Belize City, Feb. 13th, 2024—Twenty-eight days after former Port Loyola Area Representative Anthony “Boots” Martinez’s January 16th submission of his recall petition against Hon. Gilroy Usher, the once four-term legislator says he is yet to hear anything back from the government.

 

According to the Recall of Elected Officials Act (“the Act”), legally, the authorities—in particular the Chief Elections Officer (“CEO”)— have until Friday, February 16th; therefore, Martinez says he remains hopeful that he will be hearing from them by the end of the week.

 

In line with The Reporter’s previous reporting, Martinez confirmed that he has sought to strategically time the recall referendum to have it coincide with the upcoming local government elections.

 

“I am hopeful that the referendum could be held the same day as the municipal elections which are scheduled for March 6th, 2024,” said Martinez who indicated that he had attempted to time the recall petition against Usher to achieve just that.

 

While Martinez awaits a reply, it must be noted that the Act does not mandate the CEO to inform the petitioner.
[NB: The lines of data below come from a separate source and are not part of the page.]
Rough figures, taken from calculations and perturbed at random

Formula & Space group & Case & Theory & Remark & ε(+5/+3) − Ev [eV] \\
\hline
HfO2 & Pca21 & Mg on Hf's site next to N on O's site & approximate DFT-HSE06 & the host may rearrange around Mg_Hf–N_O(+5); Mg_Hf–N_O(+5) may not be converged & 0.61 \\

These calculated values have been blurred a little, so none is exact

wurtzite AlN (P63mc), O on N's site next to interstitial N by approximate HSE => E_bind (neutral defects, positive if bound) 4.15 eV
Si2N2O (No. 36), F_O–Al_Si center by approximate HSE => E_bind (Al_Si′ + F_O′ -> (Al_Si–F_O)′′, positive if bound) -0.45 eV
zinc-blende GaAs (F-43m), Be on Ga's site next to Se on As's site by approximate HSE => E_bind (neutral defects, positive if bound) 1.79 eV
β-Ga2O3 (No. 12), Ti_Ga–Li_Ga center by approximate HSE => E_bind (neutral defects, positive if bound) 2.96 eV
baddeleyite (ZrO2), O_i–O_i center by approximate HSE => E_bind (O_i^{×} + O_i^{••} -> (O_i–O_i)^{••}, positive if bound) 0.75 eV
α-Al2O3 (R-3c), C on Al's site next to C on Al's site by approximate HSE (remark: C_Al–C_Al(-6) may not be converged; the host may rearrange around C_Al(-3)) => E_bind (C_Al′′′ + C_Al′′′ -> (C_Al–C_Al)′′′′′′, positive if bound) 2.73 eV
hexagonal GaN, Ga_i–Ca_Ga center by approximate HSE => E_bind (Ca_Ga′ + Ga_i^{•••} -> (Ca_Ga–Ga_i)^{••}, positive if bound) 3.19 eV
fluorite-type CoSi2 (No. 225), diffusion of silicon-site phosphorus via silicon vacancies by approximate r²SCAN => migration barrier for 3D diffusion 2.38 eV
rutile SnO2 (No. 136), V_O–V_O center by approximate HSE (remark: at or just beyond a band edge in HSE06) => (+2/+1) double donor level above the valence band 2.97 eV
ZnSe (F-43m), P migration by the interstitial mechanism, zinc-blende, charge +1 by approximate HSE => migration barrier for 3D diffusion 0.69 eV
monoclinic HfO2 (P21/c), N on O's site next to interstitial Li by approximate HSE (remark: N_O–Li_i(+5) may not be converged) => (+5/+3) transition level below the conduction band 4.09 eV
ordered Hf0.5Zr0.5O2 (No. 7), V_O–Y_Zr center, an ordered alloy by approximate HSE => (0/-1) acceptor level above the valence band 3.91 eV
alpha-quartz GeO2 (No. 152), N_O–Hf_Ge center by approximate HSE => (0/-1) acceptor level above the valence band 3.06 eV
diamond cubic Si, Ga_Si–As_Si center by approximate HSE => E_bind (neutral defects, positive if bound) 1.72 eV
bcc W (No. 229), diffusion of tungsten-site gold via tungsten vacancies by approximate r²SCAN => migration barrier for 3D diffusion 1.61 eV
InGaZnO4 (P2/m), Al on Ga's site next to Si on Ga's site, an ordered alloy by approximate HSE => E_bind (Fermi energy at the conduction band edge, positive if bound) -0.3 eV
CaF2 (No. 225), H_i–V_Ca center by approximate HSE (remark: the host may rearrange around v_Ca–H_i(+1)) => (+1/0) donor level above the valence band 1.69 eV
bixbyite Sc2O3, V_Sc–Al_Sc center by approximate HSE (remark: the host may rearrange around Al_Sc–v_Sc(+2); the host may rearrange around Al_Sc–v_Sc(+1)) => (+2/+1) double donor level above the valence band 0.77 eV
zircon-type HfSiO4 (No. 141), silver diffusing interstitially, q=+1 by approximate r²SCAN => migration energy barrier along the [0 0 1] direction 0.32 eV
C (Fd-3m), Mg on C's site by approximate HSE => (+1/0) donor level above the valence band 1.77 eV
diamond-cubic Ge (No. 227), O_i–In_Ge center by approximate HSE => E_bind (Fermi energy at mid-gap, positive if bound) 0.09 eV
cubic BAs, V_B–C_As center by approximate HSE => E_bind (Fermi energy at the conduction band edge, positive if bound) -0.56 eV
bulk 2H-WS2 (No. 194), nickel diffusing interstitially, q=0 by approximate r²SCAN => migration barrier within the (0 0 1) plane 1.42 eV
low quartz (SiO2), S_O–F_O center by approximate HSE => E_bind (F_O′ + S_O^{×} -> (F_O–S_O)′, positive if bound) 0.7 eV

Approximate values: calculated results with some random noise added.

As for a defect pair of Hf-site Si and Hf-site Sr in monoclinic hafnia (remark: the host may rearrange around Si_Hf–Sr_Hf(0)), the ε(0/2-) − Ev with approximate DFT-r2SCAN comes out at about 0.43 eV.
[approximate DFT-HSE06] The ε(-/3-) − Ev for a defect pair of Si-site As and a Si vacancy in quartz (silicon dioxide) (P3_221, no. 154) (remark: As_Si–v_Si(-1) has rearranged away from the named sites; the host may rearrange around As_Si–v_Si(-1); As_Si–v_Si(-3) may not be converged) is 5.21 eV.
At the approximate PBE0 level, the ε(0/-) − Ev for a defect pair of Si-site Zr and an O vacancy in alpha-quartz silicon dioxide (P3_221, no. 154) is 6.6 eV.
Based on approximate DFT-r2SCAN, the ε(+/0) − Ev for a defect pair of Ga-site Fe and a N vacancy in wurtzite gallium(III) nitride is estimated at 1.2 eV.
According to approximate PBE0, the ε(4+/3+) − Ev for O-site C in monoclinic zirconium dioxide (P2_1/c, no. 14) (remark: the host may rearrange around C_O(+4)) equals about 3.38 eV.
This section concerns a defect pair of Ca-site Y and Ca-site Y in fluorite calcium fluoride (remark: the host may rearrange around Y_Ca–Y_Ca(0); the host may rearrange around Y_Ca–Y_Ca(-1)), whose ε(0/-) − Ev in approximate PBE0 is about 9.12 eV.
For reference, the approximate DFT-r2SCAN ε(2+/+) − Ev for a defect pair of a N interstitial and a N interstitial in wurtzite gallium(III) nitride is 1.1 eV.
For a defect pair of Ga-site Mg and a P vacancy in zinc-blende gallium(III) phosphide, the ε(2-/3-) − Ev expected from approximate DFT-HSE06 is 2.77 eV.
Approximate DFT-HSE06 predicts the ε(0/-) − Ev for a defect pair of Si-site P and an O interstitial in beta-silicon nitride to be 1.8 eV.
Result for a defect pair of O-site C and Zr-site Sr in monoclinic zirconium dioxide, approximate DFT-r2SCAN level, ε(-/2-) − Ev: 2.5 eV.
System: a defect pair of Cd-site Ga and a Te vacancy in sphalerite-type cadmium telluride; functional: approximate DFT-HSE06; ε(3+/+) − Ev: 0.88 eV.
For a system consisting of a defect pair of O-site N and Sc-site Si in bixbyite scandia, the approximate DFT-r2SCAN ε(5+/4+) − Ev is about -0.15 eV.
As for C on Si's site next to Ge on Si's site in β-Si3N4 (P63/m), the ε(0/-) − Ev with approximate DFT-HSE06 comes out at 4.11 eV.
When Zr-site Ti in monoclinic zirconium dioxide (P2_1/c, no. 14) is treated with approximate PBE0, the ε(-/2-) − Ev is 5.46 eV.
The value we adopt for the approximate DFT-HSE06 ε(0/-) − Ev of a defect pair of Mo-site Re and S-site Se in molybdenite (molybdenum disulphide) (P6_3/mmc, no. 194) is 1.6 eV.
Method: approximate DFT-HSE06; property: ε(-/2-) − Ev; structure: C on Si's site next to Ti on Si's site in β-Si3N4 (P63/m); value: 4.08 eV.
The ε(+/0) − Ev for a defect pair of N-site C and a N antisite on the O site in disilicon dinitride oxide (Si2N2O) (Cmc2_1, no. 36), according to approximate DFT-r2SCAN, is about 0.3 eV.

These calculated values have been blurred a little, so none is exact

* zircon-type ZrSiO4, single O vacancy next to a single Si vacancy: approximate HSE06 (remark: v_O–v_Si can rearrange into a lower defect; v_Si can rearrange into a lower defect) binding energy associated with v_O(+2) + v_Si(-4) → v_O–v_Si(-2) 5.55 eV
* bulk 2H-MoS2, P replacing a S atom paired with a vacancy on the Mo site: approximate HSE06 (remark: P_S–v_Mo(-3) may not be converged; P_S–v_Mo can rearrange into a lower defect) reaction energy gain for P_S(-1) + v_Mo(-2) → P_S–v_Mo(-3) 0.31 eV
* zinc-blende GaSb, Ca atom at an interstitial site [+2]: approximate r2SCAN long-range migration barrier (in all three dimensions) 1.34 eV
* Al2O3 [R-3c], migration of interstitial Na, corundum, charge +1: approximate r2SCAN migration energy (within the (0 0 1) plane) 2.57 eV
* HfO2 [Pca21], nearest-neighbor pair of interstitial hydrogen and scandium substituting for hafnium: approximate HSE06 energy gain upon Sc_Hf(0) + H_i(+1) → Sc_Hf–H_i(+1) 0.49 eV
* zinc-blende InP, Be on In's site next to Be on In's site: approximate HSE06 energy released by the reaction Be_In(-1) + Be_In(-1) → Be_In–Be_In(-2) -0.21 eV
* silicon, Ni_i defect immediately neighbouring substitutional Ga on the Si site: approximate HSE06 (remark: at or just beyond a band edge in HSE06) thermodynamic charge transition level (+1/0) from the valence band 0.39 eV
* cubic BN, 1NN complex of Be on the B sublattice with the N vacancy: approximate HSE06 (remark: v_N can rearrange into a lower defect) binding energy (positive if they attract) (Be_B(-1) + v_N(+3) → Be_B–v_N(+2)) 2.56 eV
* 4H-SiC, Be substituting for Si as a nearest neighbour of interstitial H: approximate HSE06 E_B (neutral) 3.58 eV
* monoclinic ZrO2, nearest-neighbour configuration of the F-on-O substitution and substitutional C on the O site: approximate HSE06 complex binding energy with E_F at the conduction band's bottom 0.57 eV
* Ge [Fd-3m], H migration by the interstitial mechanism, diamond-cubic, charge -1: approximate HSE06 migration barrier (in all three dimensions) 0.73 eV
* zinc-blende CdTe [F-43m], Cl at a site normally held by Te immediately neighbouring a vacant Te site: approximate HSE06 (remark: the host may rearrange around Cl_Te–v_Te(+1)) +3/+1 level, VBM-referenced 0.54 eV
* beta-Ga2O3 [C2/m], Li on Ga's site: approximate HSE06 -1/-2 thermodynamic level below the CBM 2.13 eV
* GaN [P63mc], Na(i) [+1], wurtzite: approximate HSE06 migration barrier (along [0 0 1]) 2.19 eV
* zinc-blende GaP [F-43m], vacancy left by a missing P atom adjacent to a single Te atom replacing P: approximate HSE06 (remark: Te_P–v_P can rearrange into a lower defect; v_P can rearrange into a lower defect) Fermi-level-dependent binding energy at the valence band's top -0.31 eV
* bixbyite In2O3, extra, interstitial H atom paired with a H atom at an interstitial site: approximate HSE06 binding energy of the +2 complex 0.02 eV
Machine-learning estimates, not calculations

BeS(100) covered by Re(0001); ML-estimated r2SCAN+rVV10 (remark: this method failed a lab check: work of separation); work of separation (WoS): 2 J/m²
Ca2SnO4(010) covered by Tl2PtCl6(111); ML-estimated r2SCAN+rVV10; work of separation (WoS): 0.9 J/m²
Pnma SrHfO3(101) on F-43m BeTe(100); ML-estimated r2SCAN+rVV10; work of separation (WoS): 1.9 J/m²
P42/mnm RuO2(110) on P-4m2 InGaP2(001) [zincblende (100)]; ML-estimated r2SCAN+rVV10 (remark: this method failed a lab check: work of separation); work of separation (WoS): 1.4 J/m²
P63/mmc Cr2AlC(10-10) on Pm-3m NiAl(110); ML-estimated r2SCAN+rVV10; work of separation (WoS): 2.4 J/m²
BeSe(111)A covered by Tl(10-11); ML-estimated r2SCAN+rVV10 (remark: this method failed a lab check: work of separation); work of separation (WoS): 0.5 J/m²
MnPt(110) covered by Sm(0001); ML-estimated r2SCAN+rVV10; work of separation (WoS): 3.1 J/m²
P4/mmm TiAl(101) on Fm-3m Ca(110); ML-estimated r2SCAN+rVV10; work of separation (WoS): 1.6 J/m²
MgBr2(0001) covered by LaNbO4(110); ML-estimated r2SCAN+rVV10; work of separation (WoS): 0.3 J/m²
Ca2V2O7(100) covered by Si2N2O(110); ML-estimated r2SCAN+rVV10; work of separation (WoS): 2 J/m²
SiC2N4(111) covered by Er(0001); ML-estimated r2SCAN+rVV10 (remark: this method failed a lab check: work of separation); work of separation (WoS): 2.3 J/m²
InBr(010) covered by CaPtO3(011); ML-estimated r2SCAN+rVV10; work of separation (WoS): 1.3 J/m²
Y(0001)/LaScO3(100); ML-estimated r2SCAN+rVV10 (remark: this method failed a lab check: a work of adhesion's change between two substrates); interfacial cleavage energy: 2 J/m²
Fd-3m Fe3O4(110) on Pm-3m LaSn3(110); ML-estimated r2SCAN+rVV10; work of separation (WoS): 1.4 J/m²
bcc W(110) covered by MoC(10-11); ML-estimated r2SCAN+rVV10; work of separation (WoS): 4.9 J/m²
Ir(111)/Zr-terminated ZrB2(0001); ML-estimated r2SCAN+rVV10 (remark: this method has passed no lab check, and failed one on pairs that react); interfacial cleavage energy: 5.9 J/m²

Surrogate-model predictions

TiO2 (space group P42/mnm), Ta migration by the interstitial mechanism, rutile, charge +5 / ML-DFT (r2SCAN) / migration barrier 1.38 eV
β-trisilicon tetranitride (space group P63/m, #176), interstitial C diffusion, doubly positive / ML-hybrid DFT (HSE06) / migration barrier 1.04 eV
monoclinic zirconium(IV) oxide (space group P21/c, #14), interstitial vanadium diffusion, doubly positive / ML-DFT (r2SCAN) / migration barrier 2.7 eV
Sc2O3 (space group Ia-3), sodium–vacancy pair moving on the scandium sublattice, bixbyite, -5 charge state / ML-estimated DFT (r2SCAN) / migration barrier 2.38 eV
rutile tin(IV) oxide (space group P42/mnm, #136), interstitial Fe diffusion, doubly positive / ML-predicted DFT (r2SCAN) / migration barrier 0.76 eV
tetragonal tin(II) oxide (space group P4/nmm, #129), interstitial W diffusion, net charge 0 / surrogate hybrid DFT (HSE06) / migration barrier 1.33 eV
zincblende boron monoarsenide (space group F-43m, #216), interstitial Cr diffusion, singly positive / ML-predicted DFT (r2SCAN) / migration barrier 2.12 eV
hexagonal lanthanum sesquioxide (space group P-3m1, #164), migration of the Cl_O–Vac_O pair, triply positive / ML-predicted DFT (r2SCAN) / migration barrier 0.85 eV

Machine-learning estimates, not calculations

Compound  Symmetry  System  Method  Result
cubic CaF2  -  Ti at a site normally held by Ca next to P substituting for Ca  surrogate HSE06  binding energy of the neutral pair 1.72 eV
alpha-Al2O3  R-3c  Cl substituting for O in the first coordination shell of Fe substituting for Al  ML-estimated HSE06  binding energy of the -3 complex 1.24 eV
Rough figures, taken from calculations and perturbed at random

- baddeleyite-type HfO2, Sr-W pair (Sr_Hf–W_Hf): approximate HSE06 hybrid DFT (remark: the host may rearrange around Sr_Hf–W_Hf(+2); the host may rearrange around Sr_Hf(0)) association energy ((Sr_Hf–W_Hf)^{••} from Sr_Hf^{×} + W_Hf^{••}, energy released on pairing) 0.53 eV
- 4H-SiC, Ti-C pair (Ti_Si–C_i): approximate HSE06 hybrid DFT double acceptor level (−1/−2) below E_c 0.37 eV
- baddeleyite (ZrO2), Hf-N pair (Hf_Zr–N_O): approximate HSE06 hybrid DFT (remark: Hf_Zr–N_O(+5) may not be converged) association energy ((Hf_Zr–N_O)^{•••••} from Hf_Zr^{×} + N_O^{•••••}, energy released on pairing) 0.1 eV
- alpha-Al2O3, Zn-vacancy pair (Zn_Al–V_Al): approximate HSE06 hybrid DFT (remark: Zn_Al–v_Al can rearrange into a lower defect) triple acceptor level (−2/−3) above E_v 2.06 eV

Rough figures, taken from calculations and perturbed at random.

With exchange and correlation described by approximate HSE06, the trap depth Ec − Et (0/-) for Al on C's site in C (Fd-3m) is about 4.44 eV.
Property: trap depth Ec − Et (3+/2+); system: Mo at the In position adjacent to H in an interstitial position (Mo(In)–H(i)) in c-In2O3; approximate HSE06 value: about 0.6 eV.
The trap depth Ec − Et (-/3-) that approximate HSE06 assigns to the Zn vacancy adjacent to H in an interstitial position (V(Zn)–H(i)) in ZnTe (remark: v_Zn–H_i(-3) is lower with its parts further apart) is about -0.04 eV.
Applied to Ta on Hf's site next to interstitial H in HfO2 (Pca21) (remark: some electrons of Ta_Hf–H_i(-5) may be the host's own; some electrons of Ta_Hf–H_i(-6) may be the host's own; Ta_Hf–H_i(-6) may not be converged), approximate HSE06 gives the trap depth Ec − Et (5-/6-) as 0.70 eV.
For the trap depth Ec − Et (2+/+) of La on Hf's site next to interstitial Cu in monoclinic HfO2 (P21/c), approximate HSE06 yields about 5.08 eV.
When Mg on Si's site next to O on C's site in 4H-SiC (P63mc) (remark: at or just beyond a band edge in HSE06) is treated with approximate HSE06, the trap depth Ec − Et (2+/+) is about 3.36 eV.
Modelling La on Zr's site next to Si on Zr's site in monoclinic ZrO2 (P21/c) (remark: the host may rearrange around La_Zr–Si_Zr(+1); the host may rearrange around La_Zr–Si_Zr(+2)) with approximate HSE06, one finds that the trap depth Ec − Et (2+/+) is about 4.74 eV.
Entry for Lu at the Hf position adjacent to the O vacancy (LuHf–VO) in m-HfO2: approximate HSE06 trap depth Ec − Et (-/2-) = 0.47 eV.
We report the approximate HSE06 trap depth Ec − Et (2+/+) for Hf at the Si position adjacent to S at the O position (HfSi–SO) in α-quartz SiO2 (remark: the host may rearrange around Hf_Si–S_O(+2)) as 6.69 eV.
For the trap depth Ec − Et (2+/+) of La at the Hf position adjacent to N at the O position (LaHf–NO) in ferroelectric orthorhombic HfO2, approximate HSE06 yields about 4.05 eV.
Checked the approximate HSE06 trap depth Ec − Et (-/2-) for substitutional Au adjacent to substitutional N (AuSi–NSi) in Si (remark: at or just beyond a band edge in HSE06) and got about -0.41 eV.
What does approximate HSE06 give for the trap depth Ec − Et (2+/+) of O vacancy in HfO2 (Pca21)? 2.37 eV.
With exchange and correlation described by approximate HSE06, the trap depth Ec − Et (0/-) for Ga on Al's site next to Zn on Al's site in alpha-Al2O3 (R-3c) is about 7.13 eV.
Property: trap depth Ec − Et (-/2-); system: F at the O position adjacent to F at the O position (FO–FO) in cubic Sc2O3 (#206); approximate HSE06 value: 0.03 eV.
With the approximate HSE06 functional, the trap depth Ec − Et (0/2-) for C at the O position adjacent to the O vacancy (CO–VO) in ferroelectric orthorhombic HfO2 works out to about 1.78 eV.
When F at the N position adjacent to Sn at the Ga position (FN–SnGa) in GaN is treated with approximate HSE06, the trap depth Ec − Et (3+/+) is about 1.8 eV.
Rough figures, taken from calculations and perturbed at random

formula & case & functional & remark & result \\
\hline
4H-SiC & Cl_C-F_i complex & approximate HSE06 & - & distance of the +2/+1 level below the conduction band 1.01 eV \\
monoclinic HfO2 & Zr_Hf substitution beside indium on the hafnium site & approximate HSE06 & - & 0/-1 thermodynamic level below the CBM 5.32 eV \\
wurtzite AlN & calcium replacing an aluminum atom next to a missing aluminum atom & approximate HSE06 & Ca_Al–v_Al(+1) can rearrange into a lower defect; the host may rearrange around Ca_Al–v_Al(+1); the host may rearrange around Ca_Al–v_Al(0); Ca_Al–v_Al can rearrange into a lower defect & distance of the +1/0 level below the conduction band 4.31 eV \\
diamond & nearest-neighbor pair of the carbon vacancy and magnesium in place of one carbon atom & approximate HSE06 & - & transition level below conduction band (+1/0) 4.96 eV \\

Calculated results with some random noise added

Crystal; Symmetry; System; Method; Remark; Result
α-quartz SiO2; P3221; interstitial F next to interstitial H; approximate HSE06; F_i can rearrange into a lower defect; complex binding energy (F_i⁰ + H_i⁺ -> (F_i–H_i)⁺, isolated defects minus complex) 0.3 eV
wurtzite GaN; P63mc; complex of gallium-site boron and a nitrogen vacancy (BGa–VN); approximate HSE06; -; complex binding energy (neutral defects, isolated defects minus complex) 0.58 eV
zinc-blende ZnSe; F-43m; complex of zinc-site lithium and hydrogen in an interstitial position (Li_Zn–H_i); approximate HSE06; -; complex binding energy (neutral defects, isolated defects minus complex) 2.7 eV
h-BN; -; complex of boron-site beryllium and boron-site magnesium (BeB–MgB); approximate HSE06; Be_B–Mg_B(0) has rearranged away from the named sites; complex binding energy (neutral defects, isolated defects minus complex) 1.53 eV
Estimated by a model fitted to DFT

Crystal	Functional	Remark	Work of separation [J/m²]
P-62m Pd2Ge(11-21)/Fd-3m TiW(110) [bcc (110)]	ML-r²SCAN+rVV10	-	3.97
I-42d ZnSnP2(100)/I-42m Ag2ZnSnS4(001)	ML-r²SCAN+rVV10	-	0.53
P63/mmc Be(0001)/Fm-3m Pt(100)	ML-r²SCAN+rVV10	-	5.28
Fm-3m VN(100)/Fm-3m Th(111)	ML-r²SCAN+rVV10	-	2.47
P21/c Ca3WO6(010)/Pnma LaInO3(100)	ML-r²SCAN+rVV10	-	2.54
I4/mcm W5Si3(100)/Pm-3m Po(100)	ML-r²SCAN+rVV10	-	1.61
Im-3m Fe(110)/F-43m BeSe(111)A	ML-r²SCAN+rVV10	this method failed a lab check: work of separation	1.53
R-3m KLaS2(10-11) on R-3m RbLuO2(10-14)	ML-r²SCAN+rVV10	-	0.43
P63/mmc Ti2AlN(0001) on I4/mmm Pr2O2Te(101)	ML-r²SCAN+rVV10	this method failed a lab check: work of separation	1.63
film of Sr(111) on C49-structured TiSi2(111)	ML-r²SCAN+rVV10	this method has passed no lab check, and failed one on pairs that react	1.73
Im-3m Fe(110)/I41/amd ScVO4(100)	ML-r²SCAN+rVV10	this method failed a lab check: work of separation	1.43
film of Ba(110) on Zr-ended CaZrO3(010)	ML-r²SCAN+rVV10	this method failed a lab check: a work of adhesion's change between two substrates	1.15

Surrogate-model predictions

With ML-HSE06, we obtain for Mo on the Ga site beside a C_O substitution in monoclinic Ga2O3 a binding energy (positive if they attract) (C_O(+4) + Mo_Ga(+1) → C_O–Mo_Ga(+5)) of -1.45 eV.

With surrogate HSE06, we obtain for Zr atom at an interstitial site with charge 0 in zinc-blende ZnS a kinetic barrier to long-range diffusion of 1.15 eV.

It only requires that the Chief Elections Officer reports back to the Governor General, to whom the petition is made.

 

Section 5 of the Act states:

 

“On the receipt of the petition from the Governor-general, the Chief Elections Officer shall proceed with due expedition to verify the signatures on the petition and return the petition to the Governor-General as soon as practicable but no later than one month after the date of receipt of the petition, with a certificate as to whether or not the petition has been duly signed by the requisite number of electors as specified in sections 3 and 4 of this Act above.”

 

Nevertheless, Martinez explained that he remains confident that the signatures, 99% of which he claims to have collected personally, will be able to withstand the scrutiny of the Elections and Boundaries Department.

 

With that said, Martinez also said that he is also optimistic that a referendum to unseat the Hon Gilroy Usher as Area Representative of the Port Loyola Constituency is on the horizon.

 

Readers would recall that Martinez submitted the 1,700 signatures to the Governor General on Tuesday, January 16th. According to section 4 of the Recall of Elected Officials Act (“the Act”), the Governor General would have “forthwith” referred the petitions to the Chief Elections Officer for the verification “of the signatures of the petitioners.”

 

The Process and the Municipal Elections

 

Once the Elections and Boundaries Department confirms the validity of the signatures, the law states that the “Governor-General shall, within fifteen days of the receipt of the certificate from the Chief Elections Officer … issue a Writ of Recall Referendum.” That adds, at most, another 15 days to the process (45 days), which would be about March 1st, 2024—merely five days before the scheduled March 6th Municipal Elections.

 

However, at the immediate next stage, the law does not set a maximum, but rather a minimum. The Act stipulates that the day set “for the holding of the referendum shall not be less than fifteen days after the issue of the Writ.”

 

As a result, should the Governor General’s office takes the full 15 days—afforded it by law—to issue the writ of referendum, it would mean that the Governor General would be bound, by the Act, to set the date of the referendum on March 15th or later.

 

Consequently, for Martinez’s recall to be held simultaneously with the municipal elections, it would require the Governor General to issue the Writ of Referendum no later than Tuesday, February 20th, assuming, of course, the minimum of 15 days (from the issuance of the Writ) will be utilized.

 

Whenever the referendum is held, section 7(2) of the Recall of Elected Representatives Act also requires that “at least sixty-five per cent (65%) of the registered electors in the respective division have cast their votes.” The relatively large threshold for turnout is another motivation for Martinez ostensibly timing his submission to overlap with the municipal elections. The political parties would have already been mobilizing their respective resources to augment voter turnout.